Balbinder Chagger, of Indian origin, was employed by Abbey National (part of the Banco Santander Group) on a remuneration of around £100,000 per annum and reported into Nigel Hopkins. In 2006, he was dismissed ostensibly for reason of redundancy. The Employment Tribunal found that Mr Hopkins had used the redundancy process as a means to remove Mr Chagger from his position, and that both Mr Hopkins and Abbey National had discriminated against Mr Chagger on the grounds of race in respect of his dismissal.

Abbey National and Mr Hopkins proceeded to appeal to the Employment Appeal Tribunal (EAT) against the verdict of race discrimination saying, amongst other things, that Mr Chagger had alleged discrimination on the ground of colour because he had referred to that ground in his evidence before the Employment Tribunal, and discrimination on the ground of colour is not covered by UK Law.
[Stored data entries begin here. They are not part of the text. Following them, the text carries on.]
a-Y<sub>0.9</sub>Al<sub>0.1</sub>O<sub>1.5</sub>/SiGe<sub>3</sub> heterojunction | ML-r2SCAN with hybrid band edges (remark: a learned potential made the glass; this method failed a lab check) | conduction band step from SiGe<sub>3</sub> to Y<sub>0.9</sub>Al<sub>0.1</sub>O<sub>1.5</sub>: 2.3 eV
Ba<sub>2</sub>PdAg<sub>3</sub>Sc<sub>4</sub> (#115) | ML-DFT (r2SCAN) | formation energy: -0.2 eV per atom
Sc<sub>2</sub>TeS<sub>2</sub> (#70), carriers: holes | ML-HSE06 with spin-orbit coupling where it matters, averaged at 300 K, over all directions | average effective mass of holes with the HSE06 hybrid functional: 0.4 m₀
Li<sub>2</sub>MnP<sub>2</sub>(0001) (#164) | ML-DFT (r2SCAN) | surface energy: 0.3 J m-2
cubic HfRu(110) on orthorhombic RbO(011) | ML-r2SCAN+rVV10 with HSE06 band edges (remark: this method failed a lab check) | n-type SBH: 2.6 eV
Mg<sub>3</sub>(BO<sub>3</sub>)As (#194), O-site N, in the growth limit that most favours this defect | ML-r2SCAN with HSE06 band edges (remark: further charges may be stable) | formation energy with the Fermi level at midgap: 1.0 eV
LiSrTiF<sub>6</sub> (#9) | ML-r2SCAN+U and HSE06 | clamped-ion dielectric permittivity ε(∞): 2.1
Mn<sub>2</sub>VSi (#139) | ML-DFT (r2SCAN) | ω<sub>p</sub>: 3.5 eV
PrP<sub>3</sub>O<sub>9</sub>·3H<sub>2</sub>O(0001) (#174), from the bulk band edges | ML-DFT (r2SCAN) (remark: 4f levels left out) | ionization potential: 7.4 eV
glassy Pb<sub>0.57</sub>Al<sub>0.28</sub>W<sub>0.15</sub>O<sub>1.44</sub> | ML-r2SCAN+rVV10 (remark: a learned potential made the glass) | Young's modulus E: 39 GPa
Fm-3m RbBr(110) on P63/m Ca5P3O12F(11-20) | ML-r2SCAN+rVV10 with HSE06 band edges | valence band step from Ca<sub>5</sub>P<sub>3</sub>O<sub>12</sub>F to RbBr: 0.8 eV
CoTaRh (#63) | ML-DFT (r2SCAN) | G: 81 GPa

The EAT considered Abbey National's challenge. It concluded that it was clear from the way the case had been pleaded and advanced that Mr Chagger had formulated his case on the grounds of racial and/or ethnic origins, and had never abandoned those grounds even though he had referred to discrimination on the ground of colour in his evidence before the Employment Tribunal. This was sufficient for the EAT to conclude that Mr Chagger had a case in law. The other challenges Abbey National and Mr Hopkins had made against the original Employment Tribunal's reasoning of the race discrimination verdict also similarly failed. Abbey National's appeal was rejected and the original Tribunal's finding of race discrimination was upheld.

Having rejected Abbey National's appeal, the EAT went on to address the issue of discrimination on the ground of colour. The EAT concluded that it was inconceivable that the European Council's Directive on Equal Treatment Between Persons Irrespective of Racial or Ethnic Origin of 2000 was not intended to apply to discrimination on the ground of colour; there had been an omission in the Race Relations Act 1976. It concluded that while it was possible to discriminate on the grounds of race or ethnic origins without discrimination on the ground of colour, the reverse was not so; discrimination on the ground of colour which could not also properly be characterised as discrimination on the ground of race and/or ethnic origin was inconceivable. The EAT concluded that employees who allege 'colour discrimination' will inevitably in fact be complaining, whether or not they appreciate it, of discrimination on the grounds of race and/or ethnic origins.

The EAT said that Mr Chagger had created a rod for his own back by referring to discrimination on the ground of colour in his evidence before the Employment Tribunal when the substance of his case was discrimination on racial and/or ethnic origins. The EAT also said that employers should not be allowed to play pleading games with technical language in order to prevent an employee the full substantive grounds of his case.

Employment Tribunals do appear to be interpreting race to include colour. However, to reduce the risks of confusion and difficulties, an employee claiming discrimination on the ground of colour should, if possible, formulate and advance his case on the grounds of race, ethnic or national origins.